Today, this document is for the developer who wishes to contribute to Marin. Tomorrow, this document will be for an AI agent who will help us enforce the guidelines.

GitHub issues¶

Every issue should have a meaningful title and description that provides sufficient context (see more details below).
Every issue should be assigned to one primary person who is responsible for submitting and merging a PR against it.
Every issue should be tagged with a priority label:
p1: Should be done this week
p2: Should be done this quarter
p3: do it later
Every issue should be tagged with a type label:
bug: represents an unexpected, undesirable behavior that needs to be fixed
documentation: a request to add documentation
infrastructure: address a problem with the performance or ergonomics of working on the cluster
experiment: represents a machine learning experiment to test a hypothesis (see below)
Comments on issues should also have sufficient context and be substantive. Minor edits should be made directly to the issue description.

Issue description¶

The description of each issue should provide enough context for someone who has experience building language models (not necessarily in Marin) and has a rough idea of how Marin works.
Link to any relevant papers, GitHub issues, pointers to code, etc.

**Task:**
Using the guidelines for contributing to Marin, answer these:
(a) What is the one person assigned to an issue responsible for?
(b) Which priority label means that an issue should be done this quarter?
(c) Where should minor edits be made?

**Record extracts:**
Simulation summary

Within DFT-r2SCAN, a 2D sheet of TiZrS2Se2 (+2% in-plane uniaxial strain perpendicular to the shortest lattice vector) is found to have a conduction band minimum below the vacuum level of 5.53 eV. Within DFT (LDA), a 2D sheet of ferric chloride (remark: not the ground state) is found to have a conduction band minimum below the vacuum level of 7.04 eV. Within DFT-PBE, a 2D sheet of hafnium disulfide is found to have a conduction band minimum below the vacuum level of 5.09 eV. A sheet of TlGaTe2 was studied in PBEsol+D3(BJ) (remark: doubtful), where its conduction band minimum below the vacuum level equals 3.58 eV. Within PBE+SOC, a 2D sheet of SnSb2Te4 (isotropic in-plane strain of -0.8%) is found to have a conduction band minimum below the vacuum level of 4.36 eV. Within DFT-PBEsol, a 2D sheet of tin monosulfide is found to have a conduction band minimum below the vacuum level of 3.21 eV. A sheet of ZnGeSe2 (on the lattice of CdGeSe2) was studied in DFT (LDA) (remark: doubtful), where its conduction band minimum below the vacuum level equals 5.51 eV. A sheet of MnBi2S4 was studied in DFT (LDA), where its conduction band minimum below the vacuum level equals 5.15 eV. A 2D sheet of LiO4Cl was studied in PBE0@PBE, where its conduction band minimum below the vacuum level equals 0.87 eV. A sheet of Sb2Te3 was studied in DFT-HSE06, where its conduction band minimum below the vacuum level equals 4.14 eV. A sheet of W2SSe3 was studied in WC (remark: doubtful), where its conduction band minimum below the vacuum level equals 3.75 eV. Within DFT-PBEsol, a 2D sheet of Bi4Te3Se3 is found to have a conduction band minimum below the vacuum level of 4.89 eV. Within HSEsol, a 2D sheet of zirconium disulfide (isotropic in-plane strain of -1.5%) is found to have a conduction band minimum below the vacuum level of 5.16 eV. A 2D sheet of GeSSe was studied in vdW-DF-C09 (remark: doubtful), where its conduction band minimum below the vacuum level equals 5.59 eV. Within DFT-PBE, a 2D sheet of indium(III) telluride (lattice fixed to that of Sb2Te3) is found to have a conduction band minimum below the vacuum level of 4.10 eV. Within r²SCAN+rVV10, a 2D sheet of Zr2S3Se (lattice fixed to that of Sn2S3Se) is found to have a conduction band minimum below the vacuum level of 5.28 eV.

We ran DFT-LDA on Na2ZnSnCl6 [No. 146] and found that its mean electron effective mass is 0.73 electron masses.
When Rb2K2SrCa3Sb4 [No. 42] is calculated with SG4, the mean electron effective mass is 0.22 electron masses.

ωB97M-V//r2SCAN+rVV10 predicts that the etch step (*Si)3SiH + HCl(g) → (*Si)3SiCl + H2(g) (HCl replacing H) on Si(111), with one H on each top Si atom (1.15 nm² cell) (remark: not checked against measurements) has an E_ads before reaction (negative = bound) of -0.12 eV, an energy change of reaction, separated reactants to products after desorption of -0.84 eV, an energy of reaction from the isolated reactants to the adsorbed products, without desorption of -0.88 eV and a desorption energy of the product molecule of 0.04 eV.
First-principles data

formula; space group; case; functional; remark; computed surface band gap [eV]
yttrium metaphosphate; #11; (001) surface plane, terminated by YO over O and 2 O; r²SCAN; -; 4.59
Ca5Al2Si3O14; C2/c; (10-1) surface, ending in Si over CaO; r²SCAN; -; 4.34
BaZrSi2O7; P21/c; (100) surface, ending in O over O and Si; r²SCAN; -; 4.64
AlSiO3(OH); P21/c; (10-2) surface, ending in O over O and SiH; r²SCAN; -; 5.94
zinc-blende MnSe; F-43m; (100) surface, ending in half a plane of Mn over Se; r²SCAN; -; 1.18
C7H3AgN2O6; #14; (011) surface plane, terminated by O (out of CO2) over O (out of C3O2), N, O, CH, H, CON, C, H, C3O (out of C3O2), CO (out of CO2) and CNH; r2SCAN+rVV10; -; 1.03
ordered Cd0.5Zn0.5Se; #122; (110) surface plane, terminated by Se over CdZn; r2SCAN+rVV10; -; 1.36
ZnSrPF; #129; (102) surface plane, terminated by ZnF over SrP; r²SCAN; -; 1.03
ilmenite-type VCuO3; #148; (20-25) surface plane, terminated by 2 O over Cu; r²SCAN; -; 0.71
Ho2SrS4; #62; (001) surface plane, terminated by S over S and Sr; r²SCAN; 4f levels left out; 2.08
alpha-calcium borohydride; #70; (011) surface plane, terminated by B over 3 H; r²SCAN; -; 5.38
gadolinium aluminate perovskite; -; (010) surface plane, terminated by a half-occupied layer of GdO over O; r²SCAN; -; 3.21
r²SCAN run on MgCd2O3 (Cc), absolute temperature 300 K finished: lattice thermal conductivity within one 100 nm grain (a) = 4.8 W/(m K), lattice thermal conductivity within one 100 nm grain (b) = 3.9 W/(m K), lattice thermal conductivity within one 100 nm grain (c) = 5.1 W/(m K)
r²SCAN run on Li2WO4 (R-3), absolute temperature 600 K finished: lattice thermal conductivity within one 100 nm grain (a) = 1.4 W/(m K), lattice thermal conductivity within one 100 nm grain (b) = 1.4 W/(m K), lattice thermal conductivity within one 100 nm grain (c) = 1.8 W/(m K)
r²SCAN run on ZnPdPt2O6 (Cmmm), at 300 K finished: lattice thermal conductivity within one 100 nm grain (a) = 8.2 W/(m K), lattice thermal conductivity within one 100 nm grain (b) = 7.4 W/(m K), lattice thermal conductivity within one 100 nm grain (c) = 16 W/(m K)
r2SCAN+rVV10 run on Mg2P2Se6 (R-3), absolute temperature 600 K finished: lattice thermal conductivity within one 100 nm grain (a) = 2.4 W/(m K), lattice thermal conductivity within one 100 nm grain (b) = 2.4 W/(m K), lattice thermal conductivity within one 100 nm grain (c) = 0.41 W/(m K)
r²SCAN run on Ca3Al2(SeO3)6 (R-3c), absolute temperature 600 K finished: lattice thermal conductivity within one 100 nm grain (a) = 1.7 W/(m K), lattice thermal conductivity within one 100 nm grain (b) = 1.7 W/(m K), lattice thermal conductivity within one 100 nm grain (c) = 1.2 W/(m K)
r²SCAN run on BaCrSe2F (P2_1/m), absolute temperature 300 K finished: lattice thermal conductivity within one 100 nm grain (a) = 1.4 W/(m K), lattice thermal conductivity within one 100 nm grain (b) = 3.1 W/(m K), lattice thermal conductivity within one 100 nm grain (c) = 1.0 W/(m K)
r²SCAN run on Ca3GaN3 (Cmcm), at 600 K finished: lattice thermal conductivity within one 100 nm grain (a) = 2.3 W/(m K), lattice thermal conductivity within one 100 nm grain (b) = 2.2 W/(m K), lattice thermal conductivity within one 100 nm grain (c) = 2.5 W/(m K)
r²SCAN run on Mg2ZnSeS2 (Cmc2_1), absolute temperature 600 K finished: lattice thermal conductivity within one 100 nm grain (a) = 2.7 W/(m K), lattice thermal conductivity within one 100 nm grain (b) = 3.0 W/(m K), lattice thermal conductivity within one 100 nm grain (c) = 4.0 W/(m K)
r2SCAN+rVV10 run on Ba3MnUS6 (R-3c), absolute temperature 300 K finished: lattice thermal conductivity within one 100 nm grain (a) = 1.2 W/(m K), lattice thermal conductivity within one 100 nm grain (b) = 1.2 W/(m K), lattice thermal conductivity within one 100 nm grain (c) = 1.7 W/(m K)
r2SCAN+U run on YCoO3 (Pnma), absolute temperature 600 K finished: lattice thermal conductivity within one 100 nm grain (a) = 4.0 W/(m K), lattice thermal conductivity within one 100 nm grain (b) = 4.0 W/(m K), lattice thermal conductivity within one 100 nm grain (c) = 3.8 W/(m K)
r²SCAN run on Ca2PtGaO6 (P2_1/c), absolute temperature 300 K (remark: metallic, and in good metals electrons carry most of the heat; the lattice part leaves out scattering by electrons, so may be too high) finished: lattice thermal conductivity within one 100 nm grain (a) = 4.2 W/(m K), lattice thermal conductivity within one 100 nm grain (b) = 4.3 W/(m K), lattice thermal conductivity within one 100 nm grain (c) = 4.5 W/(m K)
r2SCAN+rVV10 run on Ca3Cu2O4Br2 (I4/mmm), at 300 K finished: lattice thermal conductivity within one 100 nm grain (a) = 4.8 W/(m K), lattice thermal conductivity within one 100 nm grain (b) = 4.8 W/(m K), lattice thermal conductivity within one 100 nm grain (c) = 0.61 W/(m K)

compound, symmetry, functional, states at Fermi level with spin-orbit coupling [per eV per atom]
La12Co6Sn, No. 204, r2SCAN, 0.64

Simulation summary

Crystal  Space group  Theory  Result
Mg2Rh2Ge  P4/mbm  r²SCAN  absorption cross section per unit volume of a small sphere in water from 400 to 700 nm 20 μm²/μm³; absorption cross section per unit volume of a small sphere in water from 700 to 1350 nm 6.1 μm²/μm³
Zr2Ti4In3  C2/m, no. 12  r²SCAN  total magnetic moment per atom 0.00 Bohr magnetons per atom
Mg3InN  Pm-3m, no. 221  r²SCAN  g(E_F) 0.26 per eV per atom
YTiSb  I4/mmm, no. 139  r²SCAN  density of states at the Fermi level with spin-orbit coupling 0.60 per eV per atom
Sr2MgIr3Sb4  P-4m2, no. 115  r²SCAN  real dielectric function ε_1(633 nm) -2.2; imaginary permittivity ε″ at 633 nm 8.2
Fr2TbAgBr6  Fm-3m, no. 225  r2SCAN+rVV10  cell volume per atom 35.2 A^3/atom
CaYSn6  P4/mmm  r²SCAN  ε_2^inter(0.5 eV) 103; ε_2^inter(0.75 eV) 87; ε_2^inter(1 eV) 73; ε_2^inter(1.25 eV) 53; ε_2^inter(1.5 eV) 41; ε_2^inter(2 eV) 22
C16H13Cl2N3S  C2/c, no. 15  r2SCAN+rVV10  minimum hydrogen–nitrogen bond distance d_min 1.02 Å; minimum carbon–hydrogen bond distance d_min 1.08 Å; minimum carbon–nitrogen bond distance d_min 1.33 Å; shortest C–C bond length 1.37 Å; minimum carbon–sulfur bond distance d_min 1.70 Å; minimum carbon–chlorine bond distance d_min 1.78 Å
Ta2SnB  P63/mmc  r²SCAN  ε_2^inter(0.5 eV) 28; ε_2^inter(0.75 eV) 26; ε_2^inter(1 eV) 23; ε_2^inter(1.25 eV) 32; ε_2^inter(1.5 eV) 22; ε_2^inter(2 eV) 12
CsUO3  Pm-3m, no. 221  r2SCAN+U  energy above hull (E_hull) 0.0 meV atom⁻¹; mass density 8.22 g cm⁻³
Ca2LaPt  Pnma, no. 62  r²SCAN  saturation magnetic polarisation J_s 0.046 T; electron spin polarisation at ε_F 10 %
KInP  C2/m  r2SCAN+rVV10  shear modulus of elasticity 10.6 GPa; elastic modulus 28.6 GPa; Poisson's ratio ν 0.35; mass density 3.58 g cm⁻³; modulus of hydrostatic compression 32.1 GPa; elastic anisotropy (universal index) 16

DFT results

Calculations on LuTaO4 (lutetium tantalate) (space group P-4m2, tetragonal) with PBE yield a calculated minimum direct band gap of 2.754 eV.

---

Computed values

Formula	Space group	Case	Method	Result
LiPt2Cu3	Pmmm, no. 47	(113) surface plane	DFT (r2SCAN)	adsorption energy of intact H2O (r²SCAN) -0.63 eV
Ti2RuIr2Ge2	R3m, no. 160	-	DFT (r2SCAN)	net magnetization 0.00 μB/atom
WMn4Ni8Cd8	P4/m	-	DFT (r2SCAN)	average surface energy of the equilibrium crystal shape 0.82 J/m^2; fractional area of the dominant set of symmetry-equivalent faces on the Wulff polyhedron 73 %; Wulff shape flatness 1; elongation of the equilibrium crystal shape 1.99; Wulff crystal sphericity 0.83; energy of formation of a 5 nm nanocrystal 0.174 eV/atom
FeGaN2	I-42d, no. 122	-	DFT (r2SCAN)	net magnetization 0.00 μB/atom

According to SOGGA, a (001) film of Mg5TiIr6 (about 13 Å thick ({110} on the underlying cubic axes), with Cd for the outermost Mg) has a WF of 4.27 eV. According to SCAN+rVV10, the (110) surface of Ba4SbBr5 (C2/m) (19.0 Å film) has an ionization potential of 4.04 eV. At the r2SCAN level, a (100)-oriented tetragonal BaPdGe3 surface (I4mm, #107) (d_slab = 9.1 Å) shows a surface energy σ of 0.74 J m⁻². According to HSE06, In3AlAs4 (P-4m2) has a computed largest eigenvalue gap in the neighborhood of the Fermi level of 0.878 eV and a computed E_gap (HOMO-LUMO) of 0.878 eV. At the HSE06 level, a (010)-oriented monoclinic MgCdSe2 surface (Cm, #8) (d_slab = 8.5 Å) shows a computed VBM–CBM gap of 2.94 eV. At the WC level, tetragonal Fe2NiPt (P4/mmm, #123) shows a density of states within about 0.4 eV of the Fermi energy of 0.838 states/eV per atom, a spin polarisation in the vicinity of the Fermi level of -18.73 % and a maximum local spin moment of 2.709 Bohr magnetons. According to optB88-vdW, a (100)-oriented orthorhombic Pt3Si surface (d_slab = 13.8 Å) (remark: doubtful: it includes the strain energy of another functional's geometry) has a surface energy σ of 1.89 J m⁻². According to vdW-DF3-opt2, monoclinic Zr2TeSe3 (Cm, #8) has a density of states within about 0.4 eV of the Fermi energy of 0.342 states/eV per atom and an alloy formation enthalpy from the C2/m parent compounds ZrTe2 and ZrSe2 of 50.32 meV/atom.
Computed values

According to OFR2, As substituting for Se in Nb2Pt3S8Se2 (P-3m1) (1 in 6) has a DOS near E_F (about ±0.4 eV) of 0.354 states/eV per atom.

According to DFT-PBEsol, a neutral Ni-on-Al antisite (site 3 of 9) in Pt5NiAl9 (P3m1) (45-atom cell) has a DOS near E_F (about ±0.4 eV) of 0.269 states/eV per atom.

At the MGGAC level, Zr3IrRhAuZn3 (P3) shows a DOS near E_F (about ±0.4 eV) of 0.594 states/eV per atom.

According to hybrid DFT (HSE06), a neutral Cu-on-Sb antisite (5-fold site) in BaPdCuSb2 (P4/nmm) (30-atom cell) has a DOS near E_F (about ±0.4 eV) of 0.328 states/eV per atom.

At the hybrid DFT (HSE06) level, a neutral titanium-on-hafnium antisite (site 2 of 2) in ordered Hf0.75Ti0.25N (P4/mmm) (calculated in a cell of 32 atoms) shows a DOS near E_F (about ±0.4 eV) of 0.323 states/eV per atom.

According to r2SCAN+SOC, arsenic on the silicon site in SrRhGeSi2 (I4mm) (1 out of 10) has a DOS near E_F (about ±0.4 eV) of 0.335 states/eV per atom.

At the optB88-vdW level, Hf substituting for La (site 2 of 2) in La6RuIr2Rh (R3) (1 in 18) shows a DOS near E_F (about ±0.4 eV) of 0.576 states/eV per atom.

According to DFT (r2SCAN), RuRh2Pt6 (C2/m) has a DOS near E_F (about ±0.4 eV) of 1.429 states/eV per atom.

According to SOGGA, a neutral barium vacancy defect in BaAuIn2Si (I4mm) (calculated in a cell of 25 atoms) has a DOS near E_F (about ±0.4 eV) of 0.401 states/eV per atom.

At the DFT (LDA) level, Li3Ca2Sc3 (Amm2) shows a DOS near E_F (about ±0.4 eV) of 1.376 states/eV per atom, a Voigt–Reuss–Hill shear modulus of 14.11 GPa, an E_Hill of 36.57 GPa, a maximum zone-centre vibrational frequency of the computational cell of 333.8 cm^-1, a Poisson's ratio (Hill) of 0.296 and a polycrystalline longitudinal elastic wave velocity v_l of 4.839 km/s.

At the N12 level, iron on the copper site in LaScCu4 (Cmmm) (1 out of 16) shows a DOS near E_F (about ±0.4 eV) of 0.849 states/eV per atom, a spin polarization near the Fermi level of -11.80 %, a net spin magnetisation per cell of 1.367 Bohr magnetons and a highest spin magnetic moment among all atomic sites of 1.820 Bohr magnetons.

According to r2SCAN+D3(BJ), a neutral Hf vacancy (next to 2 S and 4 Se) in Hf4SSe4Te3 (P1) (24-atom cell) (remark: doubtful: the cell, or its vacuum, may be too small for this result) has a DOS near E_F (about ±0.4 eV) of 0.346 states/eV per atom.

---

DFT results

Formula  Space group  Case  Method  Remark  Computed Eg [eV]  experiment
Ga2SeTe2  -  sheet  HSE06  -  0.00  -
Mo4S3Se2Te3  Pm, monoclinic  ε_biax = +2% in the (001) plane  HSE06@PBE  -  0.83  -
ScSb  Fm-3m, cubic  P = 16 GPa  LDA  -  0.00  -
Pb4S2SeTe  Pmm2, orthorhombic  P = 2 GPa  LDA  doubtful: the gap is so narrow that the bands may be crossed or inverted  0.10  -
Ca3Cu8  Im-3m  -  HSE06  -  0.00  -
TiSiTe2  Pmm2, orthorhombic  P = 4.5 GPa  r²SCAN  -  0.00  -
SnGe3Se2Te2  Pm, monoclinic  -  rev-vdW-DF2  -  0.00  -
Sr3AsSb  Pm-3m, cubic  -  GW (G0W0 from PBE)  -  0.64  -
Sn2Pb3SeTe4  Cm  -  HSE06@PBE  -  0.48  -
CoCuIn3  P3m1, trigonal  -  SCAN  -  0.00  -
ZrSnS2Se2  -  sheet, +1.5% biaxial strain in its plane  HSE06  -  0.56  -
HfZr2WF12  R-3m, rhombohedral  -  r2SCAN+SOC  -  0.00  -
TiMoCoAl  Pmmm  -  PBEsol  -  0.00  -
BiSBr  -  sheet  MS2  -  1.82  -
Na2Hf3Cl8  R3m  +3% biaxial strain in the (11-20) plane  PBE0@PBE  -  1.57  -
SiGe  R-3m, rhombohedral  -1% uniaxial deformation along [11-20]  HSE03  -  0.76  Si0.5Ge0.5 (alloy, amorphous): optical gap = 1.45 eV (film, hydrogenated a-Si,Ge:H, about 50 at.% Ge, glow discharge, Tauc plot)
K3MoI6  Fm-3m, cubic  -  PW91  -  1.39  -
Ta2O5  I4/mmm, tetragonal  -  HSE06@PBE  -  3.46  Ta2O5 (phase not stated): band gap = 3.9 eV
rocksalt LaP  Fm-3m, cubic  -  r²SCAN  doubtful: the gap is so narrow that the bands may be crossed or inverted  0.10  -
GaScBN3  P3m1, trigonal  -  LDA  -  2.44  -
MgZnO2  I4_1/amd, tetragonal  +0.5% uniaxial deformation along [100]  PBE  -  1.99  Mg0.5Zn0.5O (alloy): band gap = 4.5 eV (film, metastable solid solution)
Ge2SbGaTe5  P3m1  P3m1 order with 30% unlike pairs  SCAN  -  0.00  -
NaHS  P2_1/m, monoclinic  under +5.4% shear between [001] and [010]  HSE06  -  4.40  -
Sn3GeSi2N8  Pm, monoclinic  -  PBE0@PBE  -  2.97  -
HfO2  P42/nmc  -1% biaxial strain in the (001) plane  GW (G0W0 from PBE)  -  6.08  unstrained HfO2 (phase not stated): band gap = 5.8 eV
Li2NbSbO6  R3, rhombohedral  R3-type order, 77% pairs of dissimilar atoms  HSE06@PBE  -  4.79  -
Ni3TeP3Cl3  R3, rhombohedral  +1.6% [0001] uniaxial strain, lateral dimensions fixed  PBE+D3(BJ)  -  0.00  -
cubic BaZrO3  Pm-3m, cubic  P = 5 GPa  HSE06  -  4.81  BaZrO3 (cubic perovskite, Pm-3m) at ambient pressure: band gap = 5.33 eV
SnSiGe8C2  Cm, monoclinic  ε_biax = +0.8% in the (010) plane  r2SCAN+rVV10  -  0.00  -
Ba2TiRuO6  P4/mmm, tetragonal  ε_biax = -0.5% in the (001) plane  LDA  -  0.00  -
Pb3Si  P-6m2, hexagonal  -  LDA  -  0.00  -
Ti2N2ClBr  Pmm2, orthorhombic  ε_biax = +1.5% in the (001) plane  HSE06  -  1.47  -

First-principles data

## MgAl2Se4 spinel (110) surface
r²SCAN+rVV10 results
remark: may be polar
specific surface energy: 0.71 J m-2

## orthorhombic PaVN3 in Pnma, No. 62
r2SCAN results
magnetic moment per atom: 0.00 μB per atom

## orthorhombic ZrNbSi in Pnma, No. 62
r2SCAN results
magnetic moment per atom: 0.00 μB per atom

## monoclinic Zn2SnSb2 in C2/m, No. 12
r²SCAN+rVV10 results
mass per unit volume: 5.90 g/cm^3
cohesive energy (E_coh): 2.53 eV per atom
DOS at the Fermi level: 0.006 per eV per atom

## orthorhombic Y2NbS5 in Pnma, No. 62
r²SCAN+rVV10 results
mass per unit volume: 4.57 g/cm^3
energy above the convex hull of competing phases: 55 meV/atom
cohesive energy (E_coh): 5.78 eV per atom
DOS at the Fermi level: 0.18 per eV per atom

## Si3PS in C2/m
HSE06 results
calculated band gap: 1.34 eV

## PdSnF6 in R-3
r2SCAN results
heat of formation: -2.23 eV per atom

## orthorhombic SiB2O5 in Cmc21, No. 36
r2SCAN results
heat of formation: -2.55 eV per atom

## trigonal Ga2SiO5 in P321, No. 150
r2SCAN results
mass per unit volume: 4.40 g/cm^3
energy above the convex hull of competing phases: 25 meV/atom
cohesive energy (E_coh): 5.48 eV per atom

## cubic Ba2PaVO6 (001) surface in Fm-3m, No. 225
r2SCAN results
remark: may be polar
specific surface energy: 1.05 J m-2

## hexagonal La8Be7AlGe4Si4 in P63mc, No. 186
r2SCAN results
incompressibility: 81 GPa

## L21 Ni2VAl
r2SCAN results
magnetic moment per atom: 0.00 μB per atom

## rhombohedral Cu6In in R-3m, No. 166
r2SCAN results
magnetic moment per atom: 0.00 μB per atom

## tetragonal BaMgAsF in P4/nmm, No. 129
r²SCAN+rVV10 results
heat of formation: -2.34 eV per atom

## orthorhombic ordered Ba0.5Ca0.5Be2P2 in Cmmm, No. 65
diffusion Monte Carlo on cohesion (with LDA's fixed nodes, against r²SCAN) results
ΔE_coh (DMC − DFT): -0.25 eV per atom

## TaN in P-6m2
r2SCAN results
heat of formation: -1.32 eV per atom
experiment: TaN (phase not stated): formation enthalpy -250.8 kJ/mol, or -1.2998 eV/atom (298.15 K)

**Solution for this exercise:**
(a) Submitting and merging a PR against the issue.
(b) p2
(c) Directly to the issue description.